Source text =
•••

You could've simplified the circuit a lot more by using Qa, Qb etc as the next flip flops clock and used a 2:1 MUX to select the output between Qa and Q'a and so based upon the select input M.
It felt like this was rather incomplete, what was the output in this case? I am guessing if it were up counting it would be just "Y" for each bit, and " Y' " for down counting. Yet is there a way I can store a number in a counter and be able to both increment and decrement it according to my needs :D? (I feel like what you just did will do the job but still can't see it clearly) Thank you for putting all these videos for us.
1)simply use a 2:1 mux and a common mode line as combinational ckt. 2) u can't get all possible combination in M,Q,&Q(bar) table because Q & Q( bar) are always complement of each other as u using jk(1,1 state)/T ff. 3) collect the output as Qa, Qb, Qc. when M=0 u'll get up counting & when m=1 u'll get down counting (in conventional way).
there won't be a case when there is 1 1 on both the outputs because we are feeding 1 1 as the input to the flip flop and the output generated by this combination gives the previous state which can't be 1 1. The truth table that is creating this confusion shows merely the possibilities but it doesn't necessarily mean that there should be 1 1 as the output.
We can simply use XOR operation (M XOR Q). Lets say, for M=1 we want to do down counting and for M=0, we have to do Up counting. Then, clock of Q1=Q0 XOR M. when M=0, clock of Q1=Q0 XOR 0=Q0(which is the condition of up counting) and when M=1, Q1=Q0 XOR 1= Q0 COMPLIMENT (which is required condition for down Counting.

•••

Work task =
In the forum thread above, which operation does the last comment suggest using to switch between up and down counting?

•••

Computed values

| compound | space group | functional | remark | formation energy [eV/atom] | experiment |
|---|---|---|---|---|---|
| GeSbTe3 | R-3, #148 | r2SCAN+D3(BJ) | - | -0.11 | - |
| gallium telluride Ga2Te3 | I41md, #109 | r²SCAN | - | -0.39 | Ga2Te3 (F-43m): formation enthalpy = -199 kJ/mol (298 K, calorimetry) |
| Ge3Te4 | R-3m, #166 | r2SCAN+SOC | doubtful: it includes the strain energy of another functional's geometry | -0.01 | - |
| ordered In1.5Ga0.5BSb3 | P3m1, #156 | r²SCAN | - | 0.18 | - |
DFT results

In2GaSb3 [P3m1]
functional: PET-OMat-S (machine-learned potential)
atomic volume: 34 Å³ per atom

tungsten boride WB<sub>4</sub> [No. 71], (001) biaxial strain, ε = -0.75%
functional: PBE
DOS within ~0.2 eV of E<sub>F</sub>: 0.086 states/eV per atom

sodium lanthanum zirconium oxide NaLaZr<sub>2</sub>O<sub>6</sub> [No. 44]
functional: MACE-MPA-0+D3(BJ) (machine-learned potential)
structural energy difference relative to the I-42m form: -20.05 meV per atom

δ′-Ti<sub>2</sub>N, (001) biaxial strain, ε = -1.5%
functional: optB88-vdW
N(E<sub>F</sub>): 0.374 states/eV per atom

Calculated properties

MoN [Pnma], H migration by the interstitial mechanism | r2SCAN (remark: not checked against measurements) | migration energy E_m within the (100) plane excluding ZPE 0.57 eV | zero-point-corrected activation energy for migration in the (100) plane 0.60 eV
Simulation summary

vacancy-ordered double perovskite Cs$_2$SnCl$_6$ (Fm-3m) was studied in PBE, where its theoretical VBM–CBM gap equals 2.7 eV. Measurements on it find a band gap of 3.9 eV (vacancy-ordered double perovskite).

•••

Problem solution =
The XOR operation (M XOR Q).